Subject: Bug 31307 Author: rguenth Date: Thu Apr 12 10:15:53 2007 New Revision: 123736 URL: http://gcc.gnu.org/viewcvs?root=gcc&view=rev&rev=123736 Log: 2007-04-12 Richard Guenther <rguenther@suse.de> PR tree-optimization/24689 PR tree-optimization/31307 * fold-const.c (operand_equal_p): Compare INTEGER_CST array indices by value. * gimplify.c (canonicalize_addr_expr): To be consistent with gimplify_compound_lval only set operands two and three of ARRAY_REFs if they are not gimple_min_invariant. This makes it never at this place. * tree-ssa-ccp.c (maybe_fold_offset_to_array_ref): Likewise. * g++.dg/tree-ssa/pr31307.C: New testcase. * gcc.dg/tree-ssa/pr24689.c: Likewise. Added: trunk/gcc/testsuite/g++.dg/tree-ssa/pr31307.C trunk/gcc/testsuite/gcc.dg/tree-ssa/pr24689.c Modified: trunk/gcc/ChangeLog trunk/gcc/fold-const.c trunk/gcc/gimplify.c trunk/gcc/testsuite/ChangeLog trunk/gcc/tree-ssa-ccp.c
Fixed.
How hard would it be to back port the change to 4.1.3 and 4.2?

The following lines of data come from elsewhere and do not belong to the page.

CuLiO (space group I4/mmm), +2.25% [110]/[001] shear strain
functional: PBE
hole mass (harmonic mean over directions): 3.129 m_e
energy relative to the unstrained cell: 0.439 meV/atom
shear stress: 0.523 GPa

Hf3N2O3 (space group Cmcm), +2.25% uniaxial deformation along [001]
functional: r²SCAN
hole mass (harmonic mean over directions): 0.959 m_e
uniaxial stress, positive in tension: 5.996 GPa

SnZnO2 (space group P4mm)
functional: PBE+D3(BJ)
remark: doubtful
hole mass (harmonic mean over directions): 1.014 m_e

ZnK2F2Cl2 (space group I4/mmm)
functional: PBEsol
hole mass (harmonic mean over directions): 0.868 m_e

Al4Ga4P3As5 (space group Pm), +0.8% uniaxial deformation along [010]
functional: r²SCAN
hole mass (harmonic mean over directions): 0.275 m_e

YGaN2 (space group P3m1)
functional: PBE
remark: doubtful
hole mass (harmonic mean over directions): 1.701 m_e

AlInPAs (space group Pmm2)
functional: MS2
hole mass (harmonic mean over directions): 0.231 m_e

Ruddlesden–Popper Ta2SrLi2O7 (space group I4/mmm), cell parameters taken from Li2CaTa2O7
functional: LAK
hole mass (harmonic mean over directions): 1.538 m_e

SnGeO4 (space group P-42_1m)
functional: PBE
hole mass (harmonic mean over directions): 1.513 m_e

SnHf3O8 (space group C222), cell parameters taken from Hf3TiO8
functional: r²SCAN
remark: doubtful
hole mass (harmonic mean over directions): 2.393 m_e

LiInP2O6 (space group C2)
functional: PBE+D3(BJ)
remark: doubtful
hole mass (harmonic mean over directions): 3.284 m_e

GaIn5As2P4 (space group P1), under uniaxial strain of -3% in the [010] direction, other dimensions fixed
functional: PBEsol
hole mass (harmonic mean over directions): 0.110 m_e
energy relative to the unstrained cell: 8.290 meV/atom
uniaxial stress, positive in tension: -3.497 GPa

Bi3SbSTe5 (space group P1)
functional: PBE+D3
remark: doubtful: the gap is so narrow that the bands may be inverted
hole mass (harmonic mean over directions): 0.130 m_e

AlIn2Y2N5 (space group R-3m), biaxially strained by +3% in the (0001) plane
functional: PBEsol
hole mass (harmonic mean over directions): 0.666 m_e
energy relative to the unstrained cell: 25.76 meV/atom
mean in-plane stress, positive in tension: 10.68 GPa

ZrHfGe2O8 (space group Pmm2)
functional: PBEsol
remark: doubtful
hole mass (harmonic mean over directions): 1.562 m_e

MoWTe4 (space group P-6m2)
functional: PBE
remark: doubtful
hole mass (harmonic mean over directions): 0.541 m_e

ZnCd2F6 (space group Immm)
functional: PBE
remark: doubtful
hole mass (harmonic mean over directions): 3.176 m_e

Hf2GeSiO8 (space group Cmm2), +5.4% [001]/[100] shear strain
functional: GLLB-SC
hole mass (harmonic mean over directions): 3.058 m_e

SnZnLa2O6 (space group P4/mmm)
functional: PBE
hole mass (harmonic mean over directions): 0.729 m_e

InFeO3 (space group R32)
functional: PBE
remark: doubtful
hole mass (harmonic mean over directions): 1.876 m_e

Al3Sb2As (space group P3m1)
functional: r²SCAN
hole mass (harmonic mean over directions): 0.210 m_e

Li3SbO4 (space group Pmn21)
functional: LDA
hole mass (harmonic mean over directions): 1.158 m_e

TiBi2MgS6 (space group R3)
functional: vdW-DF-cx
hole mass (harmonic mean over directions): 0.672 m_e

Al2ScInO6 (space group P2_1/c)
functional: PBEsol
hole mass (harmonic mean over directions): 1.463 m_e

CaH4ZnO4, two-dimensional (2D) nanosheet, in-plane strain: -1%, biaxial
functional: GLLB-SC
remark: doubtful
hole mass (harmonic mean over directions): 1.527 m_e

HfSnGe4Si2O16 (space group C2/m), +1.5% shear strain between [001] and [010]
functional: PBEsol
hole mass (harmonic mean over directions): 1.496 m_e
energy relative to the unstrained cell: 0.862 meV/atom
shear stress: 1.892 GPa

TaVO5 (space group Pm), at 4.5 GPa
functional: PBE
hole mass (harmonic mean over directions): 1.878 m_e

TaBiBa2O6 (space group Fm-3m)
functional: LDA
hole mass (harmonic mean over directions): 0.357 m_e

cubic LaAlO3 (space group Pm-3m)
functional: LAK
remark: doubtful
hole mass (harmonic mean over directions): 0.928 m_e

tungsten disulfide (WS2) (space group P6_3/mmc), +1.2% uniaxial deformation along [11-20]
functional: PBE+D3(BJ)
hole mass (harmonic mean over directions): 0.612 m_e
energy relative to the unstrained cell: 1.714 meV/atom
uniaxial stress, positive in tension: 2.761 GPa
experimental value: WS2 (single-layer 2H, P63/mmc): hole mass 0.45 m_e (monolayer, doped, 85 K, ARPES)

TiZrPbCaO6 (space group Pm)
functional: PBE
remark: doubtful
hole mass (harmonic mean over directions): 2.445 m_e

Pb6SSe5 (space group C2/m)
functional: PBE
remark: doubtful
hole mass (harmonic mean over directions): 0.133 m_e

First-principles data

Q: What does rev-vdW-DF2 give for W2Re2SSe7 (space group P3m1)?
A: The volume is 20.0 Å³ per atom.

Task: estimate the DFT-PBEsol result for Ni3AgIn2 (space group I4mm).
Answer: volume 15.5 Å³ per atom

Q: What does PET-OMat-S (machine-learned potential) give for ZrN (space group #194)?
A: The volume is 12.6 Å³ per atom.
In experiments on ZrN (Fm-3m), the volume is 11.99 Å³/atom (diffraction).

Q: What does rev-vdW-DF2 give for ordered PbS0.5Se0.5 (space group #38)?
A: The volume is 27.3 Å³ per atom.

Q: What does DFT (LDA) give for ordered Cd0.75Zn0.25Te0.5Se0.5 (space group #35) (+0.75% uniaxial deformation along [010])?
A: The volume is 28.6 Å³ per atom.

Task: estimate the DFT-PBEsol result for W2NbCN2 (space group #6).
Answer: volume 11.0 Å³ per atom

Task: estimate the MACE-MPA-0 (machine-learned potential) result for B4N3P (space group #8).
Answer: volume 7.5 Å³ per atom

Q: What does MACE-MPA-0 (machine-learned potential) give for SrPbTi2O6 (space group #123)?
A: The volume is 12.4 Å³ per atom.

Task: estimate the DFT-PBE result for wurtzite AlSb.
Answer: volume 30.2 Å³ per atom
In the lab, AlSb (F-43m) shows a volume of 28.86 Å³/atom (diffraction).

Q: What does DFT-PBE give for W2MoO9 (space group #65) (-1.6% uniaxial deformation along [001])?
A: The volume is 15.1 Å³ per atom.

Task: estimate the DFT-r2SCAN result for ZrNb2N3 (space group #139).
Answer: volume 11.3 Å³ per atom

Q: What does DFT-PBE give for Mg7V (space group #139)?
A: The volume is 21.5 Å³ per atom.

Q: What does CHGNet 0.3.0 (machine-learned potential) give for ordered W2Ga0.5Al0.5C (space group #187) (+1% uniaxial deformation along [0001])?
A: The volume is 13.4 Å³ per atom.

Q: What does PET-OMat-S (machine-learned potential) give for MgTaNbO6 (space group #102)?
A: The volume is 11.8 Å³ per atom.

Task: estimate the DFT-PBE result for beta-AlCo.
Answer: volume 11.7 Å³ per atom

Q: What does PET-OMAD-S+D3(BJ) (machine-learned potential) give for SnF2Br2 (space group Cmmm)?
A: The volume is 26.6 Å³ per atom.

Q: What does MACE-MPA-0 (machine-learned potential) give for Li2SrNb2O7 (space group #139) (+1.5% biaxial strain parallel to (001))?
A: The volume is 12.6 Å³ per atom.
When unstrained Li2SrNb2O7 (I4/mmm) is measured, the volume is 11.76 Å³/atom (diffraction).

Task: estimate the DFT-PBEsol result for ZrTa2C3 (space group P2/m).
Answer: volume 11.4 Å³ per atom

Task: estimate the vdW-DF2 result for RuIrO4 (space group #65) (-1.5% biaxial strain parallel to (100)).
Answer: volume 11.2 Å³ per atom

Task: estimate the DFT-PBE result for NaTlO2 (space group #166).
Answer: volume 14.1 Å³ per atom

Q: What does DFT-r2SCAN give for B2 TaRu (space group Pm-3m)?
A: The volume is 15.8 Å³ per atom.
Measurements on it find a volume of 16.19 Å³/atom (diffraction).

Q: What does DFT (LDA) give for CoCuAg2 (space group #123)?
A: The volume is 13.3 Å³ per atom.

Q: What does PET-OMat-S (machine-learned potential) give for Ti3NbCo8 (space group P-4m2) (-1% uniaxial strain along [110])?
A: The volume is 12.3 Å³ per atom.

Task: estimate the PBE+U result for Mg2CrPO6 (space group Cmcm).
Answer: volume 12.6 Å³ per atom

Q: What does DFT-r2SCAN give for ordered Hf0.2Ti0.8N (space group #87) (-1.5% biaxial strain parallel to (100))?
A: The volume is 9.8 Å³ per atom.

Q: What does GFN1-xTB (tight binding) give for NbW2MoS8 (space group #25) (-1% biaxial strain parallel to (010))?
A: The volume is 16.7 Å³ per atom.

Task: estimate the PBE+D3(BJ) result for ordered W0.5Mo0.5SSe (space group #156) (pressurized to 2 GPa).
Answer: volume 17.9 Å³ per atom

Q: What does MACE-MPA-0 (machine-learned potential) give for TiNbS4 (space group Cmmm)?
A: The volume is 20.1 Å³ per atom.

Q: What does DFT-PBEsol give for Ru3Ga4 (space group #12) (-1% biaxial strain parallel to (100))?
A: The volume is 16.1 Å³ per atom.

Q: What does GFN1-xTB (tight binding) give for ordered WS0.25Se1.75 (space group #8) (-1.5% uniaxial deformation along [100])?
A: The volume is 18.4 Å³ per atom.

Task: estimate the DFT-PBE result for LuAl2GaO6 (space group R3).
Answer: volume 10.2 Å³ per atom

Task: estimate the DFT-PBE result for OsRuAs4 (space group P2/m) (+0.75% uniaxial strain along [001]).
Answer: volume 17.4 Å³ per atom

(In reply to comment #13) > How hard would it be to back port the change to 4.1.3 and 4.2? Why do you want to that, this is not a regression at all. I am tried of people asking questions like this for missed optimization bugs. It is not like we have a policy for patches already that should be clear.
4.2.0 wouldn't be too difficult (a svn merge of the change to 4.2.0 branch succeeds without problems), but 4.1.3 has ineffective store copyprop (see PR26135). Of course this is not a regression, so a backport is not appropriate.